I have met many parents who have had challenges because they were being too strict with their discipline and more punishment based, and others who were at a loss as to how to set consequences.  In both cases, the children were being extremely challenging and the parent’s methods of discipline were not working.  As I have said many times before, we are now parenting in very different times.  Research has taught us that the traditional, fearful methods of discipline, such as spanking and shaming, are not healthy  in the long-run; even time-outs are now questioned, especially when used in a punishment style.

What is Punishment?

Dr. Jane Nelson, author or Positive Discipline, describes the 4 R’s of Punishment in her book Positive Discipline:

1) Resentment: “This is unfair. I can’t trust adults.”

2) Revenge: “They are winning now but I’ll get even.”

3) Rebellion: “I’ll show them that I can do whatever I want.”

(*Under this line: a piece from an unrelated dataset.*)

Simulation summary

According to r2SCAN, an O atom (bonded to 2 In and 1 Ga; 3.25 Å from the defect) at an O vacancy holding one H (charge -1; as H on metal; the missing O was bonded to 1 In and 2 Ga; nearest metals Ga at 1.6 Å, In at 1.6 Å, Ga at 2.2 Å, In at 3.1 Å and Ga at 3.6 Å) in amorphous InGaZnO4 (cooled at 3 K/ps) (remark: such values missed their lab check; a learned potential made the glass; metals trap two of the electrons, and in HSE06 such forms are almost never as stable as charge +1) has a C_Q(¹⁷O) of 4.92 MHz and a η_Q of 0.58. At the r2SCAN+rVV10 level, P42/nmc tetragonal HfO2 containing 6.25% titanium on the metal sites (epitaxially strained to the (111) plane of the polar phase at +3% biaxial strain, in its own lowest-energy orientation, single Hf30Ti2O64 SQS) (remark: not checked against measurements; the tetragonal cell is distorted, and is tetragonal only on average) shows a mean electronic dielectric constant of 4.78. According to r2SCAN+rVV10, the originally clean (10-10) surface of β-Si3N4 after replacement of 2 N with 3 O per site at a site density of 6.0 nm⁻² (1.32 nm² surface cell) (remark: the slab may be too thin) has an average Bader charge before modification on lifted surface Si bonded to 3 added O of 3.11 e, a mean Bader charge after the modification, lifted surface Si bonded to 3 O of the added atoms of 3.31 e, an average pre-modification Si–N bond distance over the unbroken backbonds of lifted surface Si coordinated to 3 added O of 1.675 Å and a mean intact Si–N back-bond length after modification for a raised surface Si atom bound to 3 added O of 1.736 Å. According to HSE06+rVV10 on r2SCAN+rVV10 geometries, free-standing monolayer h-BN with a four-atom hole (one N and its three neighbours) whose 6 rim atoms each carry one H, plus one adsorbed Na atom (as-landed position, N_sheet = 74 with PBC) has a HOMO energy relative to the vacuum level on the atom's side of -3.26 eV and an absolute LUMO level on the vacuum scale, atom side of -2.04 eV. At the PBE0-D3(BJ)//ωB97X-D3(BJ) level, the gas-phase dissociative ionization e⁻ + AlMe2(hfac) → AlMe2⁺ + hfac + 2 e⁻ (hfac: hexafluoroacetylacetonato) (remark: not checked against measurements) shows a 0 K thermochemical threshold energy of 12.04 eV. According to optB88-vdW//r2SCAN+rVV10, the reaction C2H3O2* + H2 → AcOH + H* at a full inhibitor layer of acetic acid (bound by AcOH → C2H3O2* + ½ H2; 7.6 per nm²) on bare Ru(0001) (1.57 nm² cell) (remark: r2SCAN+rVV10 missed its lab check on layers' densities and losses; includes a rearrangement of the surface) has an activation energy from the adsorbed state of 1.50 eV. At the ωB97M-V//ωB97X-D3(BJ) level, the gas-phase dissociation Y(EtCp)⁺ (rearranged) → Y⁺ + EtCp (remark: not checked against measurements; a ground state's spin is unsure; spin-contaminated) shows a dissociation energy (T = 0 K) of 4.87 eV. At the a mean-field microkinetic model on optB88-vdW//rev-vdW-DF2 (worse than guessing on published processes) level, thermal ALD of MoSi2 on Si-terminated tetragonal MoSi2(112) using Mo(C6H6)2, Si2Cl6 and H2 in sequence (doses: 10 Pa for 2 s then 100 Pa for 10 s then 100 Pa for 10 s, with 5 s purges) (remark: this model missed its lab check; the model has no sink for the precursor's carbon, so any that stays limits growth; some by-products' volatility is assumed; self-limited growth, off the film's composition, with solid C favoured) shows a net growth per cycle of molybdenum at a deposition temperature of 400 °C of 0.28 atoms/nm² and a net growth per cycle of silicon at a deposition temperature of 400 °C of 0.17 atoms/nm².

4) Retreat: (in the form of sneakiness) “I won’t get caught next time.” or (in the form of reduced self-esteem) “I’m a bad person.”

To me, I think of  punishment as hurtful.  In past-generations, it physically and emotionally hurt and now, even with non-physical forms of punishment it is still emotionally hurtful.  The above 4R’s reflect a defence for deep hurt.

Unfortunately, we are often still programmed to believe that discipline must mean that the child experiences suffering, otherwise “it won’t work”.  However, the well-known American Psychiatrist, Dr. Rudolph Driekurs, who developed Alfred Adler’s psychological theory into a practical method for understanding how to stimulate cooperative behaviour in children, without punishment or reward, shows us a different way, which is explained in Jane Nelson’s book, Positive Discipline, and this is a summary:

What Are Natural Consequences?

Natural consequences are the ones that the environment naturally enforces, when we step back and allow it.  Natural consequences allow children to learn cause-and-effect relationships.  If you don’t wear gloves/mittens, your hands get cold.  If you don’t wear a coat, you’ll feel cold.  If you don’t eat your dinner, you’ll be hungry.  If you build your tower too high, it will fall over.

Children learn best through experience and when it doesn’t feel as though it’s the parents teaching them another life lesson!

However, sometimes it is not wise to wait for a natural consequence to be a teacher, such as with safety concerns (burning hazards, street safety etc.).  Also, natural consequences don’t work well when they are too far in advance such as connecting a resistance to brushing teeth with future cavities.  Lastly, there are times when leaving the behaviour to natural consequences impacts the group too much.  In Alyson Schaefer’s Adlerian Parenting book, Honey I Wrecked the Kids, she gives the example of a tobogganing party.  If a child doesn’t want to wear his/her snow pants, this is not a choice (nor a time to discover the natural consequence) because this would ruin the party for everyone if one child is freezing cold.  Therefore, the rule is that snow pants are required for attendance at the party.

What Are Logical Consequences?

Dr. Jane Nelson, describes the 4R’s of Logical Consequences as being:

1) Related

2) Respectful

3) Reasonable

4) Revealed in advance (when appropriate)

In Adlerian parenting, the rules are based on the democratic principle that with freedom comes responsibility (Alyson Schaefer, Honey I Wrecked the Kids).  The freedom to eat food with sugar comes with the responsibility of brushing sugar off the teeth after.  The freedom to ride a bike comes with the responsibility of wearing a helmet.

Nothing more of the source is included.